* DIRECTIONS *
The required result is the number of lines in this material containing the word "affinity". Write that number and no other text.

*** INFORMATION SHOWN ***

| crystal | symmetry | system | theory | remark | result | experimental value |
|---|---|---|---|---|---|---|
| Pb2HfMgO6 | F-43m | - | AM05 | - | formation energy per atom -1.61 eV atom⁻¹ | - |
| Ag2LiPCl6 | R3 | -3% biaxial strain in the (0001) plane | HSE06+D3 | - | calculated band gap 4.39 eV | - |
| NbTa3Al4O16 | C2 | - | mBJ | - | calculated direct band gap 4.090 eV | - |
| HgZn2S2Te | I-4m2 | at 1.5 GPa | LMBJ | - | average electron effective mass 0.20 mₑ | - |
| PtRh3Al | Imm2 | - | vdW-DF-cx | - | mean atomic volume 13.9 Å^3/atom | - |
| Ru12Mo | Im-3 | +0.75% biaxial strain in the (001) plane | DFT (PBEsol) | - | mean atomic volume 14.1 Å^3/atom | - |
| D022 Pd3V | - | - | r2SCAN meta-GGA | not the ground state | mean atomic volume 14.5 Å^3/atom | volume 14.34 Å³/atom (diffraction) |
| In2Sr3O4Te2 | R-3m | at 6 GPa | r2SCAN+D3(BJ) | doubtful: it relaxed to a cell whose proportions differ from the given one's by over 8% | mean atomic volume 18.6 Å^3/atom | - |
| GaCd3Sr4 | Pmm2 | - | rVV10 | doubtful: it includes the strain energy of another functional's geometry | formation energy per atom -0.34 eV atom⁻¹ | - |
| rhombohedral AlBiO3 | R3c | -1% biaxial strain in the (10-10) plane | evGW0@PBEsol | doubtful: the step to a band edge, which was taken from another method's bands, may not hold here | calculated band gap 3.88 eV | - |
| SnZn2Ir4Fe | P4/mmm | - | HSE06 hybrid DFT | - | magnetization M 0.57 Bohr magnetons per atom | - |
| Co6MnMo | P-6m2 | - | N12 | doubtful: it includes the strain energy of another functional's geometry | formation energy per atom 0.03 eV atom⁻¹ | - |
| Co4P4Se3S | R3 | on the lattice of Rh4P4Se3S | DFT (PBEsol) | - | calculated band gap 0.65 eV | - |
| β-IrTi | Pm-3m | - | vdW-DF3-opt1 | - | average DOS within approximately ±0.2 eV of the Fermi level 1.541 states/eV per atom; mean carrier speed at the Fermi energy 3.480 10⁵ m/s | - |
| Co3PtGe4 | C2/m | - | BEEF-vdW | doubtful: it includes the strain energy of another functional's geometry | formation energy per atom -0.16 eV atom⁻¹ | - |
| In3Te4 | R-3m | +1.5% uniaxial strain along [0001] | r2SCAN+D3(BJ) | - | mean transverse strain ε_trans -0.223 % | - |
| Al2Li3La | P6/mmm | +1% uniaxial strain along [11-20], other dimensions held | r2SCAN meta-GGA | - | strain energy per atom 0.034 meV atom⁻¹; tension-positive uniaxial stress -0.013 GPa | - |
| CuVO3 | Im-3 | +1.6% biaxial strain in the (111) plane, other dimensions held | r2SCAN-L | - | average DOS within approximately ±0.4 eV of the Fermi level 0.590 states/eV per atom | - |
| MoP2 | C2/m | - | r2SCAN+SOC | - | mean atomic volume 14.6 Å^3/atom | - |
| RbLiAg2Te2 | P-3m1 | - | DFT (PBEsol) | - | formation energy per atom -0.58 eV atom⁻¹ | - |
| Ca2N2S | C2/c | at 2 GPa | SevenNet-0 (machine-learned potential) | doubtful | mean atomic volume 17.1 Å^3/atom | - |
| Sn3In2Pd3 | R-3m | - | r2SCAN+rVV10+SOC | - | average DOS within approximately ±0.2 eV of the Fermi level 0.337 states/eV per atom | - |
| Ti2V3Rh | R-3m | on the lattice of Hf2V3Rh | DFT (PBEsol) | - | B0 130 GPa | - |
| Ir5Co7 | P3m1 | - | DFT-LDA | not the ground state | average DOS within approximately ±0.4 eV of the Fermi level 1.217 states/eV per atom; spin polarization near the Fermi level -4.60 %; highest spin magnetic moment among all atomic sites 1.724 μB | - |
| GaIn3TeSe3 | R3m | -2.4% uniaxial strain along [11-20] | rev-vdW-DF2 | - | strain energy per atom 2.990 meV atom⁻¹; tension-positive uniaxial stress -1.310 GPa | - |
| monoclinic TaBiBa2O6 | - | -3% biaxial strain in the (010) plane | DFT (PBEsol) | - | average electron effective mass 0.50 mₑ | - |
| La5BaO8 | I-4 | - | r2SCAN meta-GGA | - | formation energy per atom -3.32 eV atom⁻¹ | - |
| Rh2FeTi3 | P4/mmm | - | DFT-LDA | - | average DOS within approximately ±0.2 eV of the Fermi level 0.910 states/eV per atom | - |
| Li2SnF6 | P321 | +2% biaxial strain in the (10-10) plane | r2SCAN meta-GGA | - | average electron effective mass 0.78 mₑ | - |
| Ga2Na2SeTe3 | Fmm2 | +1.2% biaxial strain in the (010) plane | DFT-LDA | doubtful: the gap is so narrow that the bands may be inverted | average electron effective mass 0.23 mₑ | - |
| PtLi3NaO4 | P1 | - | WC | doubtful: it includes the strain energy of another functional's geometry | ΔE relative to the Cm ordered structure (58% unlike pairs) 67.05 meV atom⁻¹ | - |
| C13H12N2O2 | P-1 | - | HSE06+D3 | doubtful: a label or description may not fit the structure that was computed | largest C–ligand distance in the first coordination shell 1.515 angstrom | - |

*** End of INFORMATION SHOWN ***
*** INFORMATION SHOWN ***

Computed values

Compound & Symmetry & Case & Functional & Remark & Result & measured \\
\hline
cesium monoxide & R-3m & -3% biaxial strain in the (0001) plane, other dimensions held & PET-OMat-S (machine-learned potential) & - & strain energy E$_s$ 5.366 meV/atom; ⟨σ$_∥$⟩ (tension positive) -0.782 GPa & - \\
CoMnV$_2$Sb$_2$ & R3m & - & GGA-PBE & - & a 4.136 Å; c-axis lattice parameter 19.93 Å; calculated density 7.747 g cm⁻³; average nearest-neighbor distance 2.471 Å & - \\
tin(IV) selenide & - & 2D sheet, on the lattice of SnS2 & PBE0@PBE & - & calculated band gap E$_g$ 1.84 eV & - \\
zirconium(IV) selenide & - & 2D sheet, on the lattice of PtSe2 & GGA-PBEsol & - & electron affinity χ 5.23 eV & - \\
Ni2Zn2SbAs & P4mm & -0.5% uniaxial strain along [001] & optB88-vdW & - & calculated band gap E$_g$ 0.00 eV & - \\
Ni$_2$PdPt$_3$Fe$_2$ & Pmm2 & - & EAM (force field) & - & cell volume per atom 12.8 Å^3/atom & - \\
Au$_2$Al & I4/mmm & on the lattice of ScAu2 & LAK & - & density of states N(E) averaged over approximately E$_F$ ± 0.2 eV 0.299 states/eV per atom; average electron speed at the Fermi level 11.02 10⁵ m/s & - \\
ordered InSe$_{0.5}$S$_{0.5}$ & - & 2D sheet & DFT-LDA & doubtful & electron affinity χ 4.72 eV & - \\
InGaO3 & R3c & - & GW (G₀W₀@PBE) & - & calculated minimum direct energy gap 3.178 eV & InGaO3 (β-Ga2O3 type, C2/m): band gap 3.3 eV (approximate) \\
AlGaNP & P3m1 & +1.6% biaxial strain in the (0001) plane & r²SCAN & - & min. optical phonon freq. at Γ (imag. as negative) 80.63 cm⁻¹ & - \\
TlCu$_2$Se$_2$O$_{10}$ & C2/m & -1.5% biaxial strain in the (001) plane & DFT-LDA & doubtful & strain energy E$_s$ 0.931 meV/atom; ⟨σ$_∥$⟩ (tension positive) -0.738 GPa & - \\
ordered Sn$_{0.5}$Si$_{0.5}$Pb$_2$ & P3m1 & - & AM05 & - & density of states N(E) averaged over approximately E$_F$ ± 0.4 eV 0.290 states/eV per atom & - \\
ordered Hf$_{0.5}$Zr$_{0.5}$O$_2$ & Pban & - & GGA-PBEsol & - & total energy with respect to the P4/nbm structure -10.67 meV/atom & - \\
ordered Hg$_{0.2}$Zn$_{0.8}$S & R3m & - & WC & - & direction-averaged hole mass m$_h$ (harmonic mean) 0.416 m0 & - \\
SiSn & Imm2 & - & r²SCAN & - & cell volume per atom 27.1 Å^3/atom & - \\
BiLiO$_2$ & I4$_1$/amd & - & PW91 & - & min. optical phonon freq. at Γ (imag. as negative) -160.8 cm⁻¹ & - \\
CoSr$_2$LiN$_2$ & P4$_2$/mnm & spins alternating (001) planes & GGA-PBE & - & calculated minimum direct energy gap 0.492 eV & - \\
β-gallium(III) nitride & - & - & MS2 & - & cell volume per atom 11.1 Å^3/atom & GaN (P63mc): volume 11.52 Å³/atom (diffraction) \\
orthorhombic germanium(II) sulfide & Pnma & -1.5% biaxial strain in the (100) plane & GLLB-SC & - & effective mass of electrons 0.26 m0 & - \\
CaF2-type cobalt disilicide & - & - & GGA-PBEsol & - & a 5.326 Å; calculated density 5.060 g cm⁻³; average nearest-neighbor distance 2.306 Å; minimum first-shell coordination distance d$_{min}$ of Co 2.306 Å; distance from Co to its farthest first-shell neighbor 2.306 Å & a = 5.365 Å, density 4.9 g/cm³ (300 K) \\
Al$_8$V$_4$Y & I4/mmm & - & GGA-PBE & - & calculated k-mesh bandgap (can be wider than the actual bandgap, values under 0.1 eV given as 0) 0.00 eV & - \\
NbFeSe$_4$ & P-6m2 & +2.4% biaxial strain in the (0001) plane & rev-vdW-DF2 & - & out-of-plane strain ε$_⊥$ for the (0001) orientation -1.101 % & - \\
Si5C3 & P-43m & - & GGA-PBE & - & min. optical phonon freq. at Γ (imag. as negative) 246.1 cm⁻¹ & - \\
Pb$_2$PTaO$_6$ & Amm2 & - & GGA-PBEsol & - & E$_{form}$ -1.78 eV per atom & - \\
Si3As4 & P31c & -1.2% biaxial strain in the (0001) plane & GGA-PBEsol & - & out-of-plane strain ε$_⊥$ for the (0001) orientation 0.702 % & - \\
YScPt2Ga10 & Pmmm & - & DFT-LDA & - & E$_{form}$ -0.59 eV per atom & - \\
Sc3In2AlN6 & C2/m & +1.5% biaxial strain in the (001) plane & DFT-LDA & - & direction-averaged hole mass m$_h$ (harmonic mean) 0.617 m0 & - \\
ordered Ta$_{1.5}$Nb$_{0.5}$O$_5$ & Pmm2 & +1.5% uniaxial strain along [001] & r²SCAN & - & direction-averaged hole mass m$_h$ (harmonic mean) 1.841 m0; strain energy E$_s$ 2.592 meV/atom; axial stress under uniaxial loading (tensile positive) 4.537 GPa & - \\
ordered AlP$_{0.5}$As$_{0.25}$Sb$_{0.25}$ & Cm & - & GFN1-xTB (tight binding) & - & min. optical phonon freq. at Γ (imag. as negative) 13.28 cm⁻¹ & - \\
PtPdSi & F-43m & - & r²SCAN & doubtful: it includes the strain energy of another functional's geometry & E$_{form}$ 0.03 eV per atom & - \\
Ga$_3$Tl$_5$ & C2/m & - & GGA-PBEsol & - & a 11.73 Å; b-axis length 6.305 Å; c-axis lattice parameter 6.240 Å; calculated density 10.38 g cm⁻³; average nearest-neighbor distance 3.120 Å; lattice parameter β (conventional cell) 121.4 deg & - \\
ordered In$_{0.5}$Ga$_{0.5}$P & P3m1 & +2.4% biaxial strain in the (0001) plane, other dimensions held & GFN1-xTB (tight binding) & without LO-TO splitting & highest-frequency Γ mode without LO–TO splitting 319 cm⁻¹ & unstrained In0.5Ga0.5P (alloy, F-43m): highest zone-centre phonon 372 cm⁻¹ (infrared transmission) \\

*** End of INFORMATION SHOWN ***

* SOLUTION TO THE EXERCISE *
2